Street stations were set up all over the 18 districts, mobilizing thousands of volunteers. In eight days, 1,190,760 signatures were collected in support of the overhaul, with 881,898 from street stations and 308,862 via online platforms. The collection of signatures is continuing.
As a member of the coalition as well as an elected legislative member from the geographical constituency of New Territories Southwest, I have been collaborating with the Federation of Trade Unions (Kwai Tsing and Tsuen Wan) district offices in organizing street stands, with politically appointed officials such as Deputy Secretary of Justice Horace Cheung Kwok-kwan and Secretary for Security Chris Tang Ping-keung taking part. My observation from running street stations is that the government’s proposal is widely welcomed by residents as reflected in the number of signatures collected in such a short time span.
This is bad news for Western politicians and the political agitators who fled Hong Kong to evade legal responsibilities following the “black-clad” riots in 2019, as they have been maliciously attacking the proposed reform on the city’s district governance. The message in supporting the overhaul is clear: We do not want to return to the chaos caused by the overpoliticization of district councils (DCs). The restructuring of DCs will better serve the interests of residents.
Article 97 of the Basic Law stipulates that DCs are designed to operate as nonpolitical regional entities, aiding the Hong Kong Special Administrative Region government in district management and other local matters. They are responsible for providing cultural, recreational, environmental and health services. Despite their title as “councilors”, district councilors have never possessed constitutional or legal authority to monitor or oversee the executive branch. In accordance with the law, DCs are established solely for consultation and service provision purposes.

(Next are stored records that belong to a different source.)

Simulation summary

[AM05] Cr2HgS4 [Fd-3m]: V/N = 18.8 Å³ per atom
[rVV10] gray tin (Sn): calculated bandgap = 0.00 eV; vs experiment: band gap = 0.0 eV (α (gray tin), zero-gap)
[HSE06+D3] BaO6SrTi2 [Fm-3m]: V/N = 11.9 Å³ per atom
[RPA] Mg2Pb [Fm-3m], on the r2SCAN structure: E_coh = 2.09 eV atom⁻¹
[PBE0] beta-O2Pb: unit-cell parameter a = 4.973 Å, c lattice constant = 3.358 Å; vs experiment: a = 4.946, c = 3.379 Å (rutile)
[optB88-vdW] La3Se4 [I-43d]: unit-cell parameter a = 9.094 Å; vs experiment: a = 9.06 Å (diffraction)
[r²SCANh] CeVO4 [I41/amd]: c33 = 306 GPa, c44 = 40.1 GPa, c66 = 8.1 GPa
[PBE0] In3Ru [P42/mnm]: calculated bandgap = 1.13 eV
[HSE06+D3] monoclinic Al2Mo3O12 (remark: D3 may have made this false): static dielectric constant = 6.7
[G₀W₀@r²SCAN] alpha-Cd3P2 [P42/nmc], based on the r2SCAN crystal structure: calculated minimum direct band gap = 0.44 eV; vs experiment: band gap = 0.5 eV (bulk)
[revPBE] CdP2Si chalcopyrite: longitudinal sound speed = 5.66 km/s, shear-wave speed = 3.18 km/s, Debye characteristic temperature = 373 K; vs experiment: Debye temperature = 282 K (chalcopyrite)
[AM05] wurtzite SZn [P63mc]: c33 = 146 GPa, c44 = 29.4 GPa, c66 = 34.4 GPa; vs experiment: C33 = 140.8 GPa, C44 = 28.6 GPa, C66 = 32.4 GPa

However, since 2003, district council elections had been distorted to serve as platforms projecting political views. Many directly elected district councilors were elected based solely on their political stance against legislation according to Article 23 of the Basic Law, which stipulates the HKSAR government’s constitutional responsibility to pass laws to safeguard national security. As such, Hong Kong was left vulnerable to national security threats until June 2020, when the Standing Committee of the National People’s Congress helped Hong Kong out by passing the National Security Law for Hong Kong.
In 2019’s district council elections, anti-China and anti-HKSAR government politicians again used their political stunts to win seats, resulting in the then-opposition camp dominating 17 out of the 18 district councils. The local administrative bodies, which are meant to address local issues, were turned into handy tools for anti-China politicians to undermine the lawful governance of the HKSAR and to advance their anti-China or separatist agendas. Their behavior was outrageous on many occasions. For example, the then-Sham Shui Po district councilors posted notices outside the district office, refusing to serve local residents with different political stances. Some elected anti-China councilors took advantage of their dominance and misappropriated public funds that were intended for livelihoods and community improvement to benefit their own satellite organizations.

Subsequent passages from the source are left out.